• _What is expected_: Every line containing "atom" should be identified and copied from the data below.

• _Dataset extract_:
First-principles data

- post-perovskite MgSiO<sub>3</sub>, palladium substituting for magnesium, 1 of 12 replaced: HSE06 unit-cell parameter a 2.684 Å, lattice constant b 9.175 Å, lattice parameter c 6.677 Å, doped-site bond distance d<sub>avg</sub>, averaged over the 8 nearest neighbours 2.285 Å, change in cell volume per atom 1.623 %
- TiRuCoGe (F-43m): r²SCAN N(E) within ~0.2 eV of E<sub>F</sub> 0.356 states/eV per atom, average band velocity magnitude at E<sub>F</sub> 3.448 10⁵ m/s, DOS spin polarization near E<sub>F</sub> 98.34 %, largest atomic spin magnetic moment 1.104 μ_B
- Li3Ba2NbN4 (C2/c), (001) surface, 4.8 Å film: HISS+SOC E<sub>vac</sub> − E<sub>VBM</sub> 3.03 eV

• _Answer area_:
- post-perovskite MgSiO<sub>3</sub>, palladium substituting for magnesium, 1 of 12 replaced: HSE06 unit-cell parameter a 2.684 Å, lattice constant b 9.175 Å, lattice parameter c 6.677 Å, doped-site bond distance d<sub>avg</sub>, averaged over the 8 nearest neighbours 2.285 Å, change in cell volume per atom 1.623 %
- TiRuCoGe (F-43m): r²SCAN N(E) within ~0.2 eV of E<sub>F</sub> 0.356 states/eV per atom, average band velocity magnitude at E<sub>F</sub> 3.448 10⁵ m/s, DOS spin polarization near E<sub>F</sub> 98.34 %, largest atomic spin magnetic moment 1.104 μ_B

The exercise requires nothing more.